As per Dr. Weerakoon, Sri Lanka first needs a competitive export sector on ground and a real exchange rate. “We can’t do that overnight as we have an history of an overvalued exchange rate simply because our macros hasn’t been on a stable position,” she added. Explaining why Inability to tap the tariff regime was pointed out as a key reason why Sri Lanka missed to capitalise in terms of its industrial policy.
“The main reason is that it contributes to the Government revenues. We are not willing to bring down our Customs tariffs again for the obvious reasons of the fiscal policy,” the veteran economist said.
Noting that debt restructuring is the last option because it is very complex and costly affair for an economy like Sri Lanka, Dr. Weerakoon said: “How do we get out? I think our options are running out.”
Verité Research Executive Director Dr. Nishan De Mel said Sri Lanka’s key economic challenge remains managing the external debt repayments in the next five years, while focusing on growth.
Although the country is in an economic crossroads, he said a debt restructuring exercises could be explored.
He also explained on four steps approach from an in-house analysis that can make debt repayment more sustainable.
“Firstly, the interest rates on local debt can be no higher than inflation interest rates and secondly on foreign denominated loans can’t be higher than GDP growth. Then there are two other conditions that Sri Lanka needs to do more about. One is the primary deficit – that is the deficit after paying interest – which should be less than 60% of GDP growth – that means if the GDP growth is 5%, primary deficit can’t be more than 3%.
“The fourth is that depreciation of the currency can be no higher than inflation, and that brings us to the fifth step because currency depreciation today is not based on the fundamental mismatch in global crisis vs Sri Lankan crisis,” he explained.

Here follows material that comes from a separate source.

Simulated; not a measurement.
{"formula": "Ni5PtAl2", "space_group": "Pbam", "property": "orbital make-up of the electronic states", "method": {"name": "r²SCAN, with Löwdin's projections of the states", "program": "our DFT code", "known_error": "In our tests on 61 crystals, our DFT code and VASP agreed within 0.05 eV on a centre and 1 point on a share nine times in ten, but another choice of orbitals often changes a share by 10 to 60% of itself, and typically moves a centre by 0.1 eV, or by 0.3 for an early metal's d and 0.7 for a metal's p."}, "notes": ["Our DFT code projects the states on free atoms' orbitals, made orthogonal by Löwdin's method, and our own script averages over energy, so counts and shares are approximate.", "A shell's centre is the mean energy of the middle 80% of its filled states, over all its element's atoms, and its marks are the means around their 10% and 90% points. Its count includes its share of the bonds, so a formally empty shell has one too.", "Energies are from the Fermi level, and states are counted down to −12 eV, or −17 for Al 3p. A shell may have gaps between its marks, so its centre is a mean and needn't be a level. Weight in a distant band can pull a mark far out, and the centre too.", "Densities of states are of both spins, and are converged to about 5%, except beside narrow peaks and in dips. Those at the Fermi level are averaged over about 0.1 eV, so beside a steep edge they take in its tail.", "The rest of the states lies in shells that aren't named, such as most elements' outer s, or in no orbital, as between the atoms. Most metals' empty p shells aren't projected on, so their neighbours' counts and shares take in part of that weight.", "These states are calculated without spin–orbit coupling, which would split Pt 5d.", "The remaining notes are on the crystal's structure and ground state.", "r²SCAN can give a metal moments that are too large, or that the real one lacks, and can choose the wrong order."], "values": {"filled_shells": {"Ni 3d": {"electrons_per_atom": 8.8, "centre_eV": -1.97, "lower_mark_eV": -3.9, "upper_mark_eV": -0.7}, "Pt 5d": {"electrons_per_atom": 9.0, "centre_eV": -4.19, "lower_mark_eV": -6.0, "upper_mark_eV": -1.3}, "Al 3p": {"electrons_per_atom": 2.3, "centre_eV": -4.49, "lower_mark_eV": -7.6, "upper_mark_eV": -1.7}}, "states_at_the_fermi_level_per_eV_per_atom": 0.48, "mean_states_per_eV_per_atom_in_ranges_from_the_fermi_level": {"−1.5 to 0 eV": 1.69, "−0.3 to 0 eV": 0.49, "0 to 0.3 eV": 0.62, "0 to 1.5 eV": 0.4}, "shares_at_the_fermi_level_percent": {"Ni 3d": 72, "Al 3p": 7, "Pt 5d": 6, "the rest": 15}, "states_at_the_fermi_level_per_eV_per_atom_of_its_element": {"Ni 3d": 0.56, "Pt 5d": 0.24, "Al 3p": 0.13}}, "structure": {"cell": {"a": 5.123, "b": 10.228, "c": 3.562}, "sites": [["Ni", "2a", 0, 0, 0], ["Ni", "4g", 0.0073, 0.2469, 0], ["Ni", "4h", 0.2371, 0.8695, 0.5], ["Pt", "2c", 0, 0.5, 0], ["Al", "4h", 0.2477, 0.1277, 0.5]], "relaxed_in": "r²SCAN", "starting_structure": "a calculated one from the Alexandria database"}, "ground_state": {"method": "r²SCAN", "program": "our DFT code", "energy_above_hull_meV_per_atom": 8, "magnetic_order": "ferromagnetic"}, "notes_on_the_results": {"notes": ["Within 1.5 eV of the Fermi level the density of states, per eV and atom and averaged over about 0.1 eV, is highest (2.72) at −1.35 eV. It stays above half of that from −2.08 to −0.53 eV, which reaches beyond those 1.5 eV. Within 1.5 eV of the Fermi level it is lowest (0.25) at +0.65 eV."]}, "run_times": {"this_property": ["Our DFT code, r²SCAN single point with density of states (16 atoms, 280 k-points, 1,638-point k-mesh for the density of states, spin-polarised): 1.9 min on 16 vCPUs (AMD EPYC)."]}}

Asian Development Bank (ADB) Regional Economic Advisor – South Asia Regional Development Rana Hasan fully agreed with Dr. Nicholas argument on industrialisation of the East Asian economies.
It was pointed out that South Asian countries need to upgrade its global competitiveness, move up the global value chains to unleash its true potential in industrial development.
He said Sri Lanka in particular has done well in the areas of skill migration whilst calling for more flexible labour laws to strengthen the sector.
“Urbanisation and land management are some of the lesson for Sri Lanka can learn from the successful East Asian economies. The investors need to be provided with vibrant and flexible amenities,” Hassan asserted.